Professor Alex Sandy Pentland, MIT, co-founder of AIWS Innovation Network (AIWS.net), contributes to the book “Remaking the World – the Age of Global Enlightenment.” Here are some paragraphs in his chapter:

“What will the UN 2030 development goals look like? What will we hope to achieve by 2045? I believe…and hope…that the 2030 goals will look very different from the 2015 goals.  The reason is that the 2015 Sustainable Development Goals (SDGs) are almost entirely about avoiding harm, and have very little to say about policies that will minimize those harms.   This silence is for a good reason: the development path taken by current rich countries is unlikely to be something that less developed countries can successfully follow.  So what is to be done?  What will be the best path to development in the future?”

“What these studies suggest is that the factors that we usually think about — investment, education, infrastructure, institutions — may not be the direct cause of prosperity. Instead they may make a difference primarily because they help or hinder the search for new opportunities. The fundamental driver of progress in society may be the search for new opportunities, and is aided by people’s skills or capital investment.

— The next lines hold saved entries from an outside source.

Simulation summary

Formula, Space group, Case, measured, Theory, Remark, Result
3R-tungsten disulfide, -, -1.2% (0001) biaxial strain, -, rev-vdW-DF2, -, elastic strain energy 5.172 meV per atom; half-trace of the in-plane stress tensor (compression negative) -3.630 GPa
ordered Cd0.5Zn0.5S, P3m1, -1% (0001) biaxial strain, -, DD-PBE0, -, calculated band gap 2.49 eV
MnAl, Pm-3m, "+2% biaxial strain in the (111) plane, other dimensions held", -, DFT (PBEsol), -, min. optical phonon freq. at Γ (imag. as negative) 317.0 cm-1
K2TeBr4I2, I4/m, +3% (001) biaxial strain, -, mTASK, -, calculated minimum direct band gap 2.919 eV
B2 PdCu, Pm-3m, -1% biaxial strain in the (111) plane, "unstrained PdCu (Pm-3m): band gap = 0 eV (metallic, no gap)", HISS, -, calculated band gap 0.00 eV
ordered Au5Sn0.5Ge0.5, P-1, -, -, HSE12, -, atomic volume 18.0 Å3/atom
CuAg, P-3m1, -, CuAg (amorphous): density = 9.75 g/cm³ (metallic glass), DFT (r2SCAN), -, calculated density 9.748 g/cm^3; avg. NN distance r_NN 2.605 Å; lattice constant a 2.766 Å; unit-cell parameter c 8.816 Å; Cu-site bond length averaged over the 12 nearest neighbours 2.685 Å
LuScAsTe, R3m, -, -, DFT (r2SCAN), -, bulk resistivity at room temperature 45.0 μΩ·cm
YbCo2, Fd-3m, +3% biaxial strain in the (001) plane, -, DFT (PBEsol), doubtful; without LO-TO splitting, top zone-centre optical mode 260 cm-1
K5H4Cl, Immm, -, -, SOGGA, -, min. optical phonon freq. at Γ (imag. as negative) 44.90 cm-1; one-third of the trace of the high-frequency dielectric tensor 2.746; n_∞ (orientational average) 1.657
Mg4Al, Immm, -, -, DFT (r2SCAN), -, min. optical phonon freq. at Γ (imag. as negative) 99.10 cm-1
InGaAlAs3, Cc, -, -, DFT (r2SCAN), -, As-site bond length averaged over the 4 nearest neighbours 2.519 Å
ordered Ge0.375Si0.625, P-43m, -, -, MS2, doubtful: it includes the strain energy of another functional's geometry, heat of formation 0.03 eV/atom
ordered In0.8Ga0.2P0.2As0.8, Imm2, -, -, hybrid DFT (HSE06), -, calculated minimum direct band gap 0.596 eV; hole conductivity effective mass (directional harmonic mean) 0.096 m0
TiSnPtS6, R3, -1.2% (0001) biaxial strain, -, SevenNet-0+D3(BJ) (machine-learned potential), doubtful: it relaxed to a cell whose proportions differ from the given one's by over 8%, atomic volume 18.8 Å3/atom
TiRuAuSn, I-4m2, -, -, DFT (LDA), -, atomic volume 15.9 Å3/atom
LuTiN2, R-3m, -, -, hybrid DFT (HSE06), -, density of states within about 0.2 eV of the Fermi energy 0.256 states/eV per atom; mean Fermi velocity ⟨v_F⟩ 7.120 10⁵ m/s
Sr2AgAuPd2Si4, C222, -, -, HSEsol, -, calculated band gap 0.00 eV
Ba6Se3Te2S, C2/m, -, -, DFT (r2SCAN), doubtful, conduction-band effective mass 0.42 m0
LaBiO4, C2/c, -, -, MACE-MPA-0+D3(BJ) (machine-learned potential), -, Hill shear modulus 49.76 GPa; polycrystalline Young's modulus (Hill) 130.5 GPa; polycrystalline Poisson's ratio ν (Hill average) 0.311; longitudinal sound velocity v_l (polycrystalline) 4.872 km/s; aggregate shear-wave velocity V_S 2.552 km/s; Debye temperature from elastic wave velocities 345.2 K
Sr2Cu, I4/mmm, same cell size and shape as Sr2Au, -, DFT (PBEsol), doubtful, density of states within about 0.2 eV of the Fermi energy 0.980 states/eV per atom; mean Fermi velocity ⟨v_F⟩ 3.893 10⁵ m/s
CuGeAsTe, R3m, -, -, DFT (r2SCAN), without LO-TO splitting, top zone-centre optical mode 246 cm-1
InTlBi2, I-42d, -, -, DFT (r2SCAN), without LO-TO splitting, top zone-centre optical mode 139 cm-1
LaFeSi3, I4mm, -, -, hybrid DFT (HSE06), -, bulk modulus K 123 GPa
DFT results

O vacancy with added N near the amorphous Al2O3/amorphous In3GaZn2O8 interface, a-In3GaZn2O8 side of interface 2, d = 0.6 Å; HISS (remark: one site in one model; shallow levels aren't counted; includes a wider rearrangement of the stack); thermodynamically stable charge state with EF at the valence band maximum of amorphous In3GaZn2O8 3 e; stable charge state with the Fermi level at the conduction band minimum of a-In3GaZn2O8 -1 e
W_In + H near the interface of amorphous HfO2 on amorphous In3GaZn2O8, a-In3GaZn2O8 side of interface 1, d = 6.6 Å; TASK (remark: one site in one model; shallow levels aren't counted); thermodynamically stable charge state with EF at the valence band maximum of amorphous In3GaZn2O8 4 e; stable charge state with the Fermi level at the conduction band minimum of a-In3GaZn2O8 3 e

First-principles data

We ran DFT (r2SCAN) on BeSnP2 (space group I-42d) and found that its lattice thermal conductivity along a at 300 K by the Boltzmann equation in r2SCAN is 36.96 W/(m K), its lattice thermal conductivity along b at 300 K by the Boltzmann equation in r2SCAN is 36.96 W/(m K), its lattice thermal conductivity along c at 300 K by the Boltzmann equation in r2SCAN is 33.02 W/(m K), its free path beyond which half of the heat is carried at 300 K by the Boltzmann equation in r2SCAN is 431.6 nm, its mean lattice thermal conductivity with one isotope of each element at 300 K by the Boltzmann equation in r2SCAN is 42.16 W/(m K) and its share of the heat-carrying phonons' scattering that is by four-phonon collisions at 300 K by the Boltzmann equation in r2SCAN is 6.7 %. We ran r2SCAN+rVV10 on orthorhombic SrIn2Se4 (space group Fddd) and found that its lattice thermal conductivity along a at 300 K by the Boltzmann equation in r2SCAN is 1.71 W/(m K), its lattice thermal conductivity along b at 300 K by the Boltzmann equation in r2SCAN is 1.07 W/(m K), its lattice thermal conductivity along c at 300 K by the Boltzmann equation in r2SCAN is 1.21 W/(m K), its free path beyond which half of the heat is carried at 300 K by the Boltzmann equation in r2SCAN is 47.7 nm, its mean lattice thermal conductivity with one isotope of each element at 300 K by the Boltzmann equation in r2SCAN is 1.33 W/(m K) and its share of the heat-carrying phonons' scattering that is by four-phonon collisions at 300 K by the Boltzmann equation in r2SCAN is 6.1 %. When Mg4TeSe2S (space group P-4m2) is calculated with r2SCAN+rVV10, the lattice thermal conductivity along a at 300 K by the Boltzmann equation in r2SCAN is 11.39 W/(m K), the lattice thermal conductivity along b at 300 K by the Boltzmann equation in r2SCAN is 11.39 W/(m K), the lattice thermal conductivity along c at 300 K by the Boltzmann equation in r2SCAN is 6.16 W/(m K), the free path beyond which half of the heat is carried at 300 K by the Boltzmann equation in r2SCAN is 54.8 nm, the mean lattice thermal conductivity with one isotope of each element at 300 K by the Boltzmann equation in r2SCAN is 10.17 W/(m K) and the share of the heat-carrying phonons' scattering that is by four-phonon collisions at 300 K by the Boltzmann equation in r2SCAN is 12.8 %. We ran DFT (r2SCAN) on orthorhombic CsPrCdTe3 (space group Cmcm) and found that its lattice thermal conductivity along a at 300 K by the Boltzmann equation in r2SCAN is 1.04 W/(m K), its lattice thermal conductivity along b at 300 K by the Boltzmann equation in r2SCAN is 0.27 W/(m K), its lattice thermal conductivity along c at 300 K by the Boltzmann equation in r2SCAN is 0.64 W/(m K), its free path beyond which half of the heat is carried at 300 K by the Boltzmann equation in r2SCAN is 9.4 nm, its mean lattice thermal conductivity with one isotope of each element at 300 K by the Boltzmann equation in r2SCAN is 0.65 W/(m K) and its share of the heat-carrying phonons' scattering that is by four-phonon collisions at 300 K by the Boltzmann equation 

First-principles data

| Compound | Space group | Functional | Remark | Result |
|---|---|---|---|---|
| triclinic RbBiHg2Br8 | #2 | r2SCAN+rVV10 | - | absolute value of the nuclear quadrupole coupling constant of bismuth 145 MHz; highest nuclear quadrupole resonance frequency of bismuth 23.7 MHz |
| monoclinic Sr2FeF7 | #14 | r2SCAN+U | - | E_f -3.6 eV/atom |
| orthorhombic Zr2TiIr2 | #71 | r2SCAN meta-GGA | - | ⟨V_Bader⟩(Zr) 14.6 Å3; ⟨V_Bader⟩(Ti) 11.8 Å3; ⟨V_Bader⟩(Ir) 25.9 Å3 |
| fluorite-type thulium dihydride | - | r2SCAN meta-GGA | - | mean atoms-in-molecules (AIM) charge on Tm 1.67 e; mean atoms-in-molecules (AIM) charge on H -0.83 e |
| monoclinic Sr4Pt2Zn3 | #12 | r2SCAN meta-GGA | - | calculated band gap with SOC 0.00 eV |
| trigonal Cs2NdTbTe4 | #164 | r2SCAN+rVV10 | 4f levels left out | energy above the convex hull 1 meV per atom; density ρ 5.61 g/cm^3; heat of formation with spin-orbit effects included -1.664 eV/atom |
| orthorhombic RhPd3Sb2 | #72 | r2SCAN meta-GGA | - | real part of the dielectric function at 633 nm -5.1; imaginary part of the relative permittivity at 633 nm 19 |
| tetragonal SrY2Au2 | #127 | r2SCAN meta-GGA | - | ⟨V_Bader⟩(Sr) 22.7 Å3; ⟨V_Bader⟩(Y) 19.0 Å3; ⟨V_Bader⟩(Au) 37.4 Å3 |
| Ba2AgZn3Ga4 | P-4m2 | r2SCAN meta-GGA | - | real part of the dielectric function at 633 nm -6.8; imaginary part of the relative permittivity at 633 nm 15 |
| tetragonal LaRhCuSn2 | #129 | r2SCAN meta-GGA | - | cell volume per atom 22 Å3/atom |
| triclinic Rb2In2B2P4O16(OH)2 | #2 | r2SCAN meta-GGA | - | shear modulus G 32.2 GPa; E-modulus 82.5 GPa; lateral contraction ratio ν 0.28; density ρ 3.72 g/cm^3; bulk modulus under hydrostatic loading 60.1 GPa; Ranganathan–Ostoja-Starzewski anisotropy index 1.0 |
| monoclinic ZrPd6Pt2 | #12 | r2SCAN meta-GGA | - | Zr 4d orbital occupancy per atom 2.7; band center ε_4d − EF of occupied Zr states -3.19 eV; Pd 4d orbital occupancy per atom 9.3; band center ε_4d − EF of occupied Pd states -2.65 eV; Pt 5d orbital occupancy per atom 9.0; band center ε_5d − EF of occupied Pt states -2.94 eV |
| triclinic Au4Ge2Bi3 | #2 | r2SCAN meta-GGA | - | width of the photon-energy range with hyperbolic dispersion 0.00 eV; interband ε2 averaged over 800–2500 nm 64 |
| Mg4In5Ga | P-1 | r2SCAN meta-GGA | - | interband part of Im ε(ω) at a photon energy of 0.5 eV 171; interband part of Im ε(ω) at a photon energy of 0.75 eV 85; interband part of Im ε(ω) at a photon energy of 1 eV 62; interband part of Im ε(ω) at a photon energy of 1.25 eV 45; interband part of Im ε(ω) at a photon energy of 1.5 eV 33; interband part of Im ε(ω) at a photon energy of 2 eV 20 |
| tetragonal Rb3Pa2Se5Cl2 | #139 | r2SCAN+rVV10 | - | ⟨V_Bader⟩(Rb) 30.2 Å3; ⟨V_Bader⟩(Pa) 20.1 Å3; ⟨V_Bader⟩(Se) 38.3 Å3; ⟨V_Bader⟩(Cl) 38.4 Å3 |
| hexagonal Ca3Ga2Al3 | #194 | r2SCAN meta-GGA | - | C_abs/V of a small sphere in water (400–700 nm) 16 μm²/μm³; C_abs/V of a small sphere in water (700–1350 nm) 4.9 μm²/μm³ |
| orthorhombic BaPd5Ga3 | #63 | r2SCAN meta-GGA | - | interband part of Im ε(ω) at a photon energy of 0.5 eV 84; interband part of Im ε(ω) at a photon energy of 0.75 eV 57; interband part of Im ε(ω) at a photon energy of 1 eV 36; interband part of Im ε(ω) at a photon energy of 1.25 eV 27; interband part of Im ε(ω) at a photon energy of 1.5 eV 20; interband part of Im ε(ω) at a photon energy of 2 eV 15 |
| monoclinic Ca4Ru2O9 | #14 | r2SCAN shifted to the HSE06 gap | - | refractive index n (λ → ∞) 2.36; clamped-ion dielectric permittivity ε(∞) 5.58; refractive index at 589 nm 2.57; double refraction at long wavelengths 0.039; birefringence at 589 nm 0.058; absorption threshold for vertical transitions at α = 1 μm⁻¹ 2.72 eV |
| monoclinic NaLiGe2F6 | #15 | r2SCAN meta-GGA | - | me* 1.40 m₀ |
| trigonal BaNi(PO4)2 | #147 | r2SCAN+U | - | E_f -2.3 eV/atom |
| trigonal La6MgGe2Se14 | #143 | r2SCAN+rVV10 | - | C11 93.6 GPa; C12 34.7 GPa; C13 42.3 GPa; C33 89.5 GPa; C44 33.9 GPa; C14 -1.4 GPa |
| Pb2(PO4)I | P21/c | r2SCAN meta-GGA | - | energy above the convex hull 0.0 meV per atom; energy of cohesion 4.55 eV/atom; density ρ 6.52 g/cm^3; heat of formation with spin-orbit effects included -1.754 eV/atom |
| tetragonal LaNi10Si2 | #129 | r2SCAN meta-GGA | - | La 5d orbital occupancy per atom 2.6; band center ε_5d − EF of occupied La states -3.07 eV; La 4f orbital occupancy per atom 0.3; band center ε_4f − EF of occupied La states -1.99 eV; Ni 3d orbital occupancy per atom 8.9; band center ε_3d − EF of occupied Ni states -2.01 eV |
| rhombohedral GaSb (gallium(III) antimonide) | #166 | r2SCAN+rVV10 shifted to the HSE06 gap | - | calculated optical absorption onset relative to Eg 0.36 eV; absorption threshold for vertical transitions at α = 10 μm⁻¹ 1.68 eV; 589 nm absorption coefficient due to k-conserving transitions 44 per μm; ideal solar cell efficiency η (thickness L = 0.5 μm, direct absorption) 11.7 % |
HSE run on Ti3Si [#223] finished: density of states within about 0.4 eV of the Fermi energy = 1.075 states/eV per atom
r²SCAN run on Ga3TeSeS, 2D slab finished: calculated largest Eg near the Fermi energy = 1.885 eV, calculated HOMO-LUMO gap = 1.885 eV
r²SCAN run on beta-magnesium molybdate, Pt_Mg (site 1 of 2), 1 in 8 finished: total spin magnetic moment of the cell = 2 μ_B, largest on-site spin moment = 1.227 μ_B
r2SCAN+rVV10 run on manganese gallate [#12], (010) surface, 6.0 Å film (remark: not the ground state) finished: EA = 3.69 eV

This is a fundamental shift in how we think about international development. It suggests that promoting greater access to local opportunities and facilitating resources to harness those opportunities is the best path to building more vibrant, economically successful societies.  It suggests that we should focusing on transportation networks to make neighborhoods accessible to more diverse populations [23], invest in diverse stores and amenities in order to attract diverse flows of people [25], and promote the skills and local resources required for local residents to harness local opportunities.

Importantly, we can use local data to evaluate how to best allocate investments to maximize the expected impact on the overall prosperity and health of the neighborhood. Communities need not rely on annualized values of traditional economic indicators for planning purposes but can instead be able to make reliable estimates of what sort of efforts and investments will best contribute to achieving their vision of a prosperous.”